Exploratory Data Analysis

First, we will create some simple bar charts, boxplots, scatterplots and density plots to be able to explore the different variables in the data set. It will allow us to formulate hypothesis and explore different statistics models that could be developed after.

Below are a few plots to be incorporated into the Shiny App. Users will be able to toggle different variables for the different charts to explore the data.

Bar chart allows us to visualise the Top States and top Local Government Area for the count of host and listings.

Number of Hosts per State

unique_host_id_aus <- airbnb %>%
  dplyr::select(host_id, region_parent_name) %>%
  unique() %>%
  mutate(hostcount=1)%>%
  dplyr::select(-host_id)%>%
  group_by(region_parent_name)%>%
  count(hostcount, name="number.of.host")%>%
  ungroup() %>% 
  dplyr::select(-hostcount)%>%
  arrange(desc(number.of.host))

Instructions:
A) List every type of plot that the exploratory data analysis excerpt says will be created first.
B) According to the exploratory data analysis excerpt, what does the bar chart let us visualize?
C) Using the exploratory data analysis excerpt, explain why simple bar charts, boxplots, scatterplots and density plots are created first.

Extracted records:
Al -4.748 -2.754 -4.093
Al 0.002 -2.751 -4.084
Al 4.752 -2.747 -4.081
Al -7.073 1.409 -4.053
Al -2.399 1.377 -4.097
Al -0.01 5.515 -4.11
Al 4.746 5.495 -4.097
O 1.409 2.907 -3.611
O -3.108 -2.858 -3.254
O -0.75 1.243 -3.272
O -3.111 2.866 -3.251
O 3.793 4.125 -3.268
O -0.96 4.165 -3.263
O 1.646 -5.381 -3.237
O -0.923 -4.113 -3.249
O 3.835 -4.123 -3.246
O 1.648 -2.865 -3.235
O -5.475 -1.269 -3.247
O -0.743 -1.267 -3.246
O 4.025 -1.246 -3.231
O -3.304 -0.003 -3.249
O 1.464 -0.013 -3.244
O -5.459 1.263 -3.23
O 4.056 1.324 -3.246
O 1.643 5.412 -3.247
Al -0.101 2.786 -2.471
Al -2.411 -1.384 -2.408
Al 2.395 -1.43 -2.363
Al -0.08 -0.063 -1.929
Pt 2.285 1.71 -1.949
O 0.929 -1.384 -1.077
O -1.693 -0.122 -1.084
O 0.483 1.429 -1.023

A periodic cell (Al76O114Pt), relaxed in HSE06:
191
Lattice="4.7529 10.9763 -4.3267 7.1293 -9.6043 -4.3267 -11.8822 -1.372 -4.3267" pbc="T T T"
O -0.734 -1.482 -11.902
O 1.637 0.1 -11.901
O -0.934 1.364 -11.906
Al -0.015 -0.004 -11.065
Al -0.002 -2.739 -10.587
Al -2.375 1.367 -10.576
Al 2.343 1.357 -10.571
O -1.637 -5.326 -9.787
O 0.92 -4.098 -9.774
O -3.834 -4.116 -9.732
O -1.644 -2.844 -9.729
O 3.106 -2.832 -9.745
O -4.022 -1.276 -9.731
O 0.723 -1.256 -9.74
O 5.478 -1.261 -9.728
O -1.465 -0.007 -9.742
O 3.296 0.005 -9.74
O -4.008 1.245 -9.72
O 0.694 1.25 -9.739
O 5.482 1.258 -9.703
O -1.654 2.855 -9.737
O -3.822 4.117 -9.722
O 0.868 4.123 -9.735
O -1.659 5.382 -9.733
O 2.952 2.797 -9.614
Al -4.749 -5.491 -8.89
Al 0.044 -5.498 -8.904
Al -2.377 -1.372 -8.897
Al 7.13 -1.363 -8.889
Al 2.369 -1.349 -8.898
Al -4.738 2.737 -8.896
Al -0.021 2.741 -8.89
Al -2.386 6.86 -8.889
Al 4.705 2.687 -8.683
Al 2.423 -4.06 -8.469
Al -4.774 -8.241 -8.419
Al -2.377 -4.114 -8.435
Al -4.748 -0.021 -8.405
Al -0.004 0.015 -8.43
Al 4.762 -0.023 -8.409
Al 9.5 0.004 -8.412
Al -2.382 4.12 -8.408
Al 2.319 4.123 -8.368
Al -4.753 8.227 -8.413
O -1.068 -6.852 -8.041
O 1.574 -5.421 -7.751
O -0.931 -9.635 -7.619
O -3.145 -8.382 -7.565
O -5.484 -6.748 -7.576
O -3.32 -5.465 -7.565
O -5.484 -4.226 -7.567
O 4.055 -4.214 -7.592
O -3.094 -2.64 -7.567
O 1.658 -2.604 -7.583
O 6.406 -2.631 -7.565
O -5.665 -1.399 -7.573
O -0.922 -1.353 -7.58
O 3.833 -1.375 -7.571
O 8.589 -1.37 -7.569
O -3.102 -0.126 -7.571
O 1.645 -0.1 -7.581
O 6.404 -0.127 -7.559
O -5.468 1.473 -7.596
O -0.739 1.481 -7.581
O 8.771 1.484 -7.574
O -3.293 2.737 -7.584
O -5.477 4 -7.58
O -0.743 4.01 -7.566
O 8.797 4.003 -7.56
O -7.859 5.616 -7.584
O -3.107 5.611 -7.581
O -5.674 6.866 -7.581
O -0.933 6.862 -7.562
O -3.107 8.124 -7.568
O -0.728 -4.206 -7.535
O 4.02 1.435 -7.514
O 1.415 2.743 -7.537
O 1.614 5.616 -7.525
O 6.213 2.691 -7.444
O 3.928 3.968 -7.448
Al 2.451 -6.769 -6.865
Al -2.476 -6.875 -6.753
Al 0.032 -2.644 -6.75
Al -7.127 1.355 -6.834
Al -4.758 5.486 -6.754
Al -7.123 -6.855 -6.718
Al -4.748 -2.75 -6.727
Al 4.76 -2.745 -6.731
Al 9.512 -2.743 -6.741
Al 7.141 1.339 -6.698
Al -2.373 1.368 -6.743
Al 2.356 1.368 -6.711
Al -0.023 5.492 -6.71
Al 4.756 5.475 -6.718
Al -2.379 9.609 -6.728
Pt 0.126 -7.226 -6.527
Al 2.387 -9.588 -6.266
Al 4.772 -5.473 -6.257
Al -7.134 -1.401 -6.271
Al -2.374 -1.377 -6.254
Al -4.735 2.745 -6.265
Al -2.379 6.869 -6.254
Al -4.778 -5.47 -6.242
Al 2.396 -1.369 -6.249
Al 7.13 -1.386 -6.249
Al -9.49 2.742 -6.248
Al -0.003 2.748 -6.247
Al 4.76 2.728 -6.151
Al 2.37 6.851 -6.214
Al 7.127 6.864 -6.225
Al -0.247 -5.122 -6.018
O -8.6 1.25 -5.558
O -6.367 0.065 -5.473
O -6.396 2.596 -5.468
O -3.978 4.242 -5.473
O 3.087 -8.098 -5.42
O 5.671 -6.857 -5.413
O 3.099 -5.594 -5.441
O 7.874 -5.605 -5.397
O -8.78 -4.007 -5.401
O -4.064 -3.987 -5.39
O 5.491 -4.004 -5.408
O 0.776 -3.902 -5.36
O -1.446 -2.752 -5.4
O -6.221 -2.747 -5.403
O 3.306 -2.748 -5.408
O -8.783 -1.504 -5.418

Written responses:
A)
- Bar charts
- Boxplots
- Scatterplots
- Density plots

B) The top States and top Local Government Area for the count of hosts and listings.

C) They are created so that the different variables in the data set can be explored. That exploration allows hypotheses to be formulated and different statistical models to be explored that could be developed afterward.